What the task requires: Lines holding the word "strain" in the following material must be counted; give only the resulting number.

Extracted information:
□ □ □ □ □ □ □

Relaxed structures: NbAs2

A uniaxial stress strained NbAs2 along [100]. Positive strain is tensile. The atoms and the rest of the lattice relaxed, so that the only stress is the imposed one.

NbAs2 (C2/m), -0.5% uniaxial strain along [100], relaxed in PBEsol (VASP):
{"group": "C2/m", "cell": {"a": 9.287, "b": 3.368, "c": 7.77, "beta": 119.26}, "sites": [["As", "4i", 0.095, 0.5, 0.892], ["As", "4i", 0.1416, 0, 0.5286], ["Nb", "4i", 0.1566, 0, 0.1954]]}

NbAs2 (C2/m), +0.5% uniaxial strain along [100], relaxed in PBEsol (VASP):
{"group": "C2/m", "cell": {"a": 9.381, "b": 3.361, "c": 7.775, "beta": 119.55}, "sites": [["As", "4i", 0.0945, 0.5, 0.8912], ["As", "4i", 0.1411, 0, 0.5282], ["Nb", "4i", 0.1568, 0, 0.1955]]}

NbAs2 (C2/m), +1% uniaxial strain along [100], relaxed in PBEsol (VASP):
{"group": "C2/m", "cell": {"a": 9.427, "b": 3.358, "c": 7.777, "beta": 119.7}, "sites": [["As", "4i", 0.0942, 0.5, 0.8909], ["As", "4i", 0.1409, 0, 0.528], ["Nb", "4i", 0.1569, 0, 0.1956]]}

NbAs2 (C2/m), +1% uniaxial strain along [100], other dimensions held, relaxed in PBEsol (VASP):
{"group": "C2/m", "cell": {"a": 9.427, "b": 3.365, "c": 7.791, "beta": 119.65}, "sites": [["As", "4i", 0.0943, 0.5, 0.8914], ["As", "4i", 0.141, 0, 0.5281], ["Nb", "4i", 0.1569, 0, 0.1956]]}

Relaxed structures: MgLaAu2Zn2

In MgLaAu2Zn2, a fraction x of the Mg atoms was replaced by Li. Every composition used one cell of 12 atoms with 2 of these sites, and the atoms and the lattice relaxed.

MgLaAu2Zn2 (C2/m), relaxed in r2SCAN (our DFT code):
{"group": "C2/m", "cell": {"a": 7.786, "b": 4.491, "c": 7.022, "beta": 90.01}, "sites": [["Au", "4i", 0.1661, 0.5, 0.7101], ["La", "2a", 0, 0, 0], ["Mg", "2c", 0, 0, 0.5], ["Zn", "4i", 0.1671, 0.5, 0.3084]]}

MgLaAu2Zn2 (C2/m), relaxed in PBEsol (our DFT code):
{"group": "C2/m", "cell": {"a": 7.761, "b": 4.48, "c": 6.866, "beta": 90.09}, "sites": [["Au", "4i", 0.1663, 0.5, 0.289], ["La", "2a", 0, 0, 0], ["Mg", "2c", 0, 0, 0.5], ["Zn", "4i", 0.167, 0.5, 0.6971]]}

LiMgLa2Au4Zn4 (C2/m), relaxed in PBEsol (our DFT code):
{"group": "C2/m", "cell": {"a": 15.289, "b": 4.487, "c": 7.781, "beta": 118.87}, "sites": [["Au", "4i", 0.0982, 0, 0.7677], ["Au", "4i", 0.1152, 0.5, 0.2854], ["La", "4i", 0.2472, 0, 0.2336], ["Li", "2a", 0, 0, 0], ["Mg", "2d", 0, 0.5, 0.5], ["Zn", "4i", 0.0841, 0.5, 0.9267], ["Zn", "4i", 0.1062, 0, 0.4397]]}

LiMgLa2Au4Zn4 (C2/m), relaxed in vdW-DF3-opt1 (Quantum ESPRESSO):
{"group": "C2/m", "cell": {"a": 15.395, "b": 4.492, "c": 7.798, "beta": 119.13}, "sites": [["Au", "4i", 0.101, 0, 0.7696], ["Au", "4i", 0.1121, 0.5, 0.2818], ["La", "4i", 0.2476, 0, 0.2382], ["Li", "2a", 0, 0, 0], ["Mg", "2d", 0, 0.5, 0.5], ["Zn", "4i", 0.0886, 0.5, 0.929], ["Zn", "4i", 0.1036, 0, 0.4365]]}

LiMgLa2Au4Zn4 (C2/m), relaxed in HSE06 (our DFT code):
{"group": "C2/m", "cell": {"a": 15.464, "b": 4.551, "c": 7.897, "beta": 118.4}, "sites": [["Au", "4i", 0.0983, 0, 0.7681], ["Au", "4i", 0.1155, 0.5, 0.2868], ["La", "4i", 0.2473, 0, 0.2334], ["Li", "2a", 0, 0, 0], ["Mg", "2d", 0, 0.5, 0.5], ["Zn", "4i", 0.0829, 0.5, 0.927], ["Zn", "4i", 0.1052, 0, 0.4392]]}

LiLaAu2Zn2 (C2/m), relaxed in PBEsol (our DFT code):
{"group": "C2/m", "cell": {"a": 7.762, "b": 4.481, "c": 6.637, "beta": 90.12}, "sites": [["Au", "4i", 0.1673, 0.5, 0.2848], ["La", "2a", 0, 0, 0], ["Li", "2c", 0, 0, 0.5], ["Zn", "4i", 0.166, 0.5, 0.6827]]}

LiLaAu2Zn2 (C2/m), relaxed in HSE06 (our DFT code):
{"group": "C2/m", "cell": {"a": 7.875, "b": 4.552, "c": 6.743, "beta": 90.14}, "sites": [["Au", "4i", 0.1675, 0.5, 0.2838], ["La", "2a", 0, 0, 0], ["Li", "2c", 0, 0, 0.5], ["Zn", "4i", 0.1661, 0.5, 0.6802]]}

□ □ □ □ □ □ □

Answer: 5